Wednesday, March 10, 2010

Shoulder Level! Solider Marching!

I made history on Saturday. I was the first Obruni to march in Ghana's Independence day celebration in Fetteh. All last week we spent the mornings marching in the hot sun down on the football park (soccer field). Most of the week they asked me to pretend I was a dignitary so that the kids could practice saluting me. But towards the end of the week they asked if I would lead a contingent of students in the 6th March parade. So for the first time on Friday they asked me to practice. I have never marched before, a shocking fact to all Ghanaians. My first lap around the park the kids all were shouting "Madam Chelsea! Madam Chelsea!" It was quite distracting!
I felt a little ridiculous, but wanted to get the marching down before my debut in town on Saturday! I had to swallow my pride to begin marching in front of the whole school for the first time. I was trying to stay on the drum beat, and on time with all the other girls. The whole time they are giving commands: mark time, shoulder level, forward march, eyes right, eyes front, and soldier marching.
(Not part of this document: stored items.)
| compound | symmetry | case | theory | remark | result |
|---|---|---|---|---|---|
| hafnium palladium aluminum antimonide Hf₂Pd₂AlSb | I4̄2d | As_Sb, in the growth that favours it most | r2SCAN with HSE06 band edges | - | formation energy with Fermi level at valence band top (charge 0) 1.14 eV |
| Cd2SnSiAs4 | I-4 | Li on Cd's site, site 2c at 0 0.5 0.25, in the growth that favours it most | r2SCAN+rVV10 with HSE06 band edges | - | formation energy with Fermi level at valence band top (charge 0) 0.76 eV; formation energy with Fermi level at valence band top (charge -1) 0.78 eV |
| SbSe₂ | C2/m | V_Se, site 4i at 0.41 0 0.44, in the growth that favours it most | r2SCAN+rVV10 with HSE06 band edges | further charges may be stable | formation energy with Fermi level at valence band top (charge 0) 0.38 eV; formation energy with Fermi level at valence band top (charge -2) 1.96 eV |
| aluminum tin selenide Al₄SnSe₇ | Pc | Se_Al, site 2a at 0 0.06 0, in the growth that favours it most | r2SCAN+rVV10 with HSE06 band edges | - | formation energy with Fermi level at valence band top (charge +3) 1.26 eV; formation energy with Fermi level at valence band top (charge +2) 1.35 eV; formation energy with Fermi level at valence band top (charge +1) 1.51 eV; formation energy with Fermi level at valence band top (charge 0) 2.14 eV; formation energy with Fermi level at valence band top (charge -1) 3.58 eV; formation energy with Fermi level at valence band top (charge -2) 5.82 eV |
| BiS₂ (bismuth disulfide) | C2/m | V_S, site 4i at 0.42 0 0.47, in the growth that favours it most | r2SCAN+rVV10 with HSE06 band edges | - | formation energy with Fermi level at valence band top (charge 0) 0.69 eV; formation energy with Fermi level at valence band top (charge -1) 2.08 eV; formation energy with Fermi level at valence band top (charge -2) 3.10 eV |
| silver indium gallium oxide Ag₂InGaO₄ | P3̄m1 | Sr_Ag, in equilibrium with the phases into which the crystal would decompose | r2SCAN with HSE06 band edges | - | formation energy with Fermi level at valence band top (charge +1) 1.05 eV; formation energy with Fermi level at valence band top (charge 0) 2.76 eV |
| Ba₇ZrB₆O₁₈ | R3̄ | K_Ba, site 18f at 0.04 0.47 0.31, in the growth that favours it most | r2SCAN with HSE06 band edges | further charges may be stable | formation energy with Fermi level at valence band top (charge 0) 1.05 eV; formation energy with Fermi level at valence band top (charge -1) 2.48 eV |
| chalcopyrite cadmium germanium phosphide | - | Sb_Ge, in the growth that favours it most | r2SCAN with HSE06 band edges | - | formation energy with Fermi level at valence band top (charge +1) 0.32 eV; formation energy with Fermi level at valence band top (charge 0) 1.71 eV; formation energy with Fermi level at valence band top (charge -1) 3.23 eV |
| rock salt calcium selenide | Fm3̄m | Y_Ca, in the growth that favours it most | r2SCAN+rVV10 with HSE06 band edges | - | formation energy with Fermi level at valence band top (charge +1) -2.50 eV; formation energy with Fermi level at valence band top (charge 0) 0.42 eV |
| Si2(CN2)N2 | Aea2 | interstitial Ta, in equilibrium with the phases into which the crystal would decompose | r2SCAN with HSE06 band edges | further charges may be stable | formation energy with Fermi level at valence band top (charge +5) 2.15 eV; formation energy with Fermi level at valence band top (charge +4) 1.24 eV; formation energy with Fermi level at valence band top (charge +3) 1.25 eV; formation energy with Fermi level at valence band top (charge +2) 1.73 eV; formation energy with Fermi level at valence band top (charge +1) 3.13 eV; formation energy with Fermi level at valence band top (charge 0) 5.49 eV |
| SrS2 | I4/mcm | O on S's site, in the growth that favours it most | r2SCAN with HSE06 band edges | further charges may be stable | formation energy with Fermi level at valence band top (charge 0) 2.00 eV |
| In₂Ag₂Te₃S | C2 | Hᵢ, in the growth that favours it most | r2SCAN+rVV10 with HSE06 band edges | further charges may be stable | formation energy with Fermi level at valence band top (charge +1) 0.80 eV; formation energy with Fermi level at valence band top (charge -1) 2.73 eV |
| ordered Cd₀.₇₅Zn₀.₂₅O | Pmn2₁ | V_O, site 4b at 0.23 0.68 0.6, in the growth that favours it most | r2SCAN with HSE06 band edges | further charges may be stable | formation energy with Fermi level at valence band top (charge +2) -1.99 eV; formation energy with Fermi level at valence band top (charge 0) 0.28 eV |
| orthorhombic Y2TiO5 | Pnma | interstitial O, in the growth that favours it most | r2SCAN with HSE06 band edges | - | formation energy with Fermi level at valence band top (charge +1) 1.41 eV; formation energy with Fermi level at valence band top (charge 0) 1.60 eV; formation energy with Fermi level at valence band top (charge -2) 6.52 eV |
| lanthanum copper antimonide La₃Cu₃Sb₄ | I4̄3d | Sn_Sb, in the growth that favours it most | r2SCAN with HSE06 band edges | - | formation energy with Fermi level at valence band top (charge 0) 1.01 eV; formation energy with Fermi level at valence band top (charge -1) 1.03 eV |
| beta-indium monoselenide | - | As_Se, in the growth that favours it most | r2SCAN+rVV10 with HSE06 band edges | - | formation energy with Fermi level at valence band top (charge 0) 1.38 eV; formation energy with Fermi level at valence band top (charge -1) 1.42 eV |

Saturday morning we made our way to a school park in Fetteh. There were 3 schools present along with many members from the community. First all of the school children marched all the way through Fetteh. I was left to babysit the 4 young children- Irene, Nanaja, Nana Yaa, and Majoda. When they returned the actual marching contingents lined up in front of the dignitaries of the event. Each school had selected 25 males/females for the nursery/primary/junior high units of their schools. The poor kids had to stand in the hot sun for over an hour during the chief's speech. Finally, it was time for marching. All the groups lined up, with one teacher accompanying each unit. As we marched around I could feel everyone's eyes on me. The other teachers had told me not to worry, that the people don't watch how the teachers are marching, only the students. False. When you are white, everyone stares at you. The announcer started talking about me, but it was in Fante, so I couldn't understand. I found out later that he said something to the effect of: Look at that Obruni teacher marching with the Village of Hope. Isn't she doing great? Isn't it wonderful to have a white marching with us for Ghana's independence day?" When we reached the military representatives, chief, and dignitaries of the event we had to salute. Everyone said that I did great. Apparently all the Fetteh kids were saying I was the only Obruni they had seen that could march. Ha ha! I have been pleasantly surprised at the teachers commending me all week for marching with them. I can't help but feel like I earned a respect from my colleagues through the marching. They are slowly starting to treat me like one of them. I am really glad that I had the opportunity to march. It was a lot of fun, and I am real glad that I was able to appear somewhat coordinated for once!